Since you’re back in the thread I’ll ask you again – can you support your assertion that having stop signs, signals, and speed limits is* far more dangerous* than not having them?

Since Mr. Moto hasn’t come back, I’ll chip in a bit. I highly recommend Traffic: Why We Drive the Way We Do (and What It Says About Us). Among other great info, it has a couple chapters about how people interact with signs and lights and such. The takeaway is that there is a very real effect where people drive based on those instead of actually paying attention to what’s going on around them. In many situations, removing all the signs and lights leads to areas that are safer, because drivers are forced to pay attention. Oh yes, and traffic flows better.

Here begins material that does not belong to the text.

0.5, 0.2127], ["N", 0.0, 0.8333, 0.2127], ["N", 1.0, 0.3333, 0.2127], ["H", 0.3333, 1.0, 0.2323], ["H", 0.1667, 0.1667, 0.2323], ["H", 0.3333, 0.5, 0.2323], ["H", 0.5, 0.8333, 0.2323], ["H", 0.6667, 0.6667, 0.2323], ["H", 0.6667, 0.1667, 0.2323], ["H", 0.8333, 0.5, 0.2323], ["H", 0.0, 0.8333, 0.2323], ["H", 1.0, 0.3333, 0.2323], ["O", 0.2007, 0.9041, 0.622], ["Sr", 0.3311, 0.5477, 0.8773], ["Ho", 0.3906, 0.9862, 0.5985], ["O", 0.1328, 0.2802, 0.8034], ["Sr", 0.4301, 0.8731, 0.9318], ["O", 0.8115, 0.7151, 0.6763], ["O", 0.899, 0.7769, 0.9117], ["Ho", 0.5511, 0.6223, 0.7989], ["O", 0.2516, 0.4775, 0.628], ["O", 0.9293, 0.6941, 0.7554], ["Sr", 0.7953, 0.2617, 0.9436], ["O", 0.512, 0.1584, 0.6261], ["O", 0.9146, 0.7044, 0.9656], ["O", 0.1403, 0.3777, 0.6776], ["Sr", 0.89, 0.6573, 0.8044], ["O", 0.2908, 0.8282, 0.7373], ["O", 0.6463, 0.3745, 0.7387], ["O", 0.1428, 0.7008, 0.794], ["O", 0.2101, 0.2864, 0.8697], ["Ho", 0.4251, 0.6004, 0.7405], ["Ho", 0.399, 0.8604, 0.7013], ["O", 0.278, 0.6524, 0.5768], ["N", 0.1859, 0.7716, 0.9203], ["O", 0.3819, 0.4043, 0.9676], ["Ho", 0.5062, 0.2788, 0.7056], ["O", 0.8951, 0.0115, 0.8658], ["Ho", 0.506, 0.3121, 0.7706], ["O", 0.5736, 0.4911, 0.9231], ["O", 0.4819, 0.743, 0.7722], ["Ho", 0.7137, 0.6654, 0.6007], ["O", 0.6675, 0.6837, 0.7338], ["Sr", 0.03, 0.6969, 0.6765], ["O", 0.9535, 0.7555, 0.8467], ["N", 0.8792, 0.0821, 0.6695], ["Ho", 0.4175, 0.6507, 0.6044], ["O", 0.6829, 0.3842, 0.9634], ["Ho", 0.4801, 0.9324, 0.7615], ["O", 0.5251, 0.7471, 0.9066], ["O", 0.4426, 0.6855, 0.6973], ["Sr", 0.7593, 0.7718, 0.8572], ["O", 0.8269, 0.219, 0.6228], ["O", 0.0214, 0.1063, 0.7402], ["O", 0.9865, 0.5719, 0.7149], ["Ho", 0.7093, 0.9822, 0.6057], ["O", 0.9012, 0.4735, 0.9169], ["Ho", 0.0376, 0.2671, 0.6415], ["O", 0.5882, 0.9609, 0.7259], ["Sr", 0.7034, 0.8549, 0.7014], ["N", 0.4029, 0.0709, 0.7784], ["Sr", 0.3365, 0.3101, 0.8317], ["Sr", 0.1436, 0.2471, 0.9388], ["Ho", 0.661, 0.5177, 0.6581], ["O", 0.2678, 0.813, 0.6686], ["O", 0.0716, 0.9429, 0.7866], ["O", 0.1935, 0.8637, 0.5735], ["Sr", 0.024, 0.6504, 0.8799], ["Sr", 0.9961, 0.0396, 0.821], ["O", 0.7614, 0.7969, 0.807], ["Ho", 0.4656, 0.5958, 0.9385], ["O", 0.2127, 0.0926, 0.9215], ["O", 0.1078, 0.509, 0.8595], ["Ho", 0.357, 0.5239, 0.6665], ["O", 0.6427, 0.7905, 0.9598], ["O", 0.3624, 0.1543, 0.5778], ["N", 0.1674, 0.0046, 0.9766], ["O", 0.5257, 0.0642, 0.9625], ["O", 0.1351, 0.2426, 0.5779], ["Ho", 0.0891, 0.8806, 0.9371], ["Ho", 0.9416, 0.9404, 0.6548], ["Sr", 0.7751, 0.9064, 0.9174], ["Sr", 0.853, 0.8752, 0.7629], ["O", 0.5445, 0.5985, 0.6344], ["O", 0.7537, 0.5023, 0.6212], ["O", 0.6187, 0.4648, 0.8011], ["Sr", 0.1859, 0.5238, 0.816], ["O", 0.3259, 0.6705, 0.9621], ["Ho", 0.1252, 0.5651, 0.9363], ["O", 0.8422, 0.8823, 0.6164], ["Ho", 0.7907, 0.5792, 0.7252], ["O", 0.3343, 0.2341, 0.7331], ["Ho", 0.1778, 0.2929, 0.763], ["N", 0.6537, 0.0944, 0.5728], ["O", 0.6419, 0.8033, 0.5788], ["Ho", 0.2319, 0.9338, 0.8064], ["O", 0.4969, 0.8708, 0.6162], ["Sr", 0.99, 0.2637, 0.8781], ["O", 0.9991, 0.4263, 0.9676], ["O", 0.8819, 0.706, 0.5754], ["Ho", 0.7888, 0.5709, 0.9336], ["Ho", 0.2949, 0.0103, 0.6571], ["O", 0.5022, 0.5174, 0.5798], ["O", 0.7082, 0.3888, 0.6833], ["Ho", 0.7278, 0.3062, 0.6013], ["Sr", 0.128, 0.0369, 0.8777], ["O", 0.2456, 0.4771, 0.921], ["Sr", 0.0675, 0.6567, 0.5972], ["N", 0.1727, 0.4744, 0.7459], ["O", 0.4232, 0.571, 0.8318], ["Sr", 0.4517, 0.2567, 0.9419], ["O", 0.913, 0.1575, 0.9231], ["O", 0.4077, 0.4475, 0.7695], ["O", 0.9041, 0.4355, 0.5751], ["O", 0.2266, 0.063, 0.8355], ["Sr", 0.6789, 0.1685, 0.663], ["Sr", 0.9829, 0.3567, 0.7127], ["Sr", 0.3405, 0.3139, 0.6074], ["Sr", 0.1929, 0.992, 0.7455], ["O", 0.4449, 0.3929, 0.6779], ["O", 0.4597, 0.0815, 0.688], ["Sr", 0.0791, 0.9898, 0.5935], ["Ho", 0.1099, 0.6419, 0.7525], ["O", 0.1256, 0.1334, 0.6355], ["Sr", 0.1417, 0.178, 0.6991], ["O", 0.115, 0.9604, 0.6811]]}, "definitions": "The barrier for holes is the channel's valence edge less the insulator's, and that for electrons is the insulator's conduction edge less the channel's. By our own rule, the glass's valence edge passes over one filled level for every 20 anions, which in oxides usually puts it 0.2 to 0.7 eV under the highest, and with nitrogen can put it further. Its conduction edge passes over up to as many empty levels that are spread over fewer than ten atoms.", "run_times": ["r²SCAN and HSE06 on the channel's crystal in our DFT code (4 atoms): 11 s on 16 vCPUs (Intel Xeon).", "melt, quench and vibrations of the glass with PET-MAD, 6 runs (101 atoms): 872 to 2,084 s each on 4 vCPUs (AMD EPYC, Intel Xeon).", "r²SCAN relaxation of the glass in our DFT code, 6 runs (101 atoms): 338 to 835 s each on 16 vCPUs (AMD EPYC, Intel Xeon).", "levels of the glass in our DFT code, once with HSE06 and twice with dielectric-dependent PBE0, 6 runs (101 atoms): 311 to 2,455 s each on 16 vCPUs (AMD EPYC, Intel Xeon).", "melt and quench of the insulator on the channel with PET-MAD, 10 runs (282 atoms): 1,030 to 6,044 s each on 16 vCPUs (AMD EPYC, Intel Xeon).", "r²SCAN relaxation of the stack in our DFT code, 10 runs (372 atoms): 423 to 3,792 s each on 16 vCPUs (AMD EPYC, Intel Xeon)."]}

There is a great scene where the author is looking at an extremely busy roundabout with the engineer/architect of it, who has taken away all signs. The engineer turns around, and walks backwards with his eyes closed through the traffic whirling around him, talking to the author the whole time. The author is scared witless, but the engineer is fully confident that the drivers will avoid him. He’s never touched.

That’s not to say this applies everywhere, but it’s the kind of cool counter-intuitive result that readers of SDMB seem to love.

A little bit, yeah.

I would totally believe that removing signals make traffic flow and drivers pay attention better, but that isn’t what most of us deal with every day.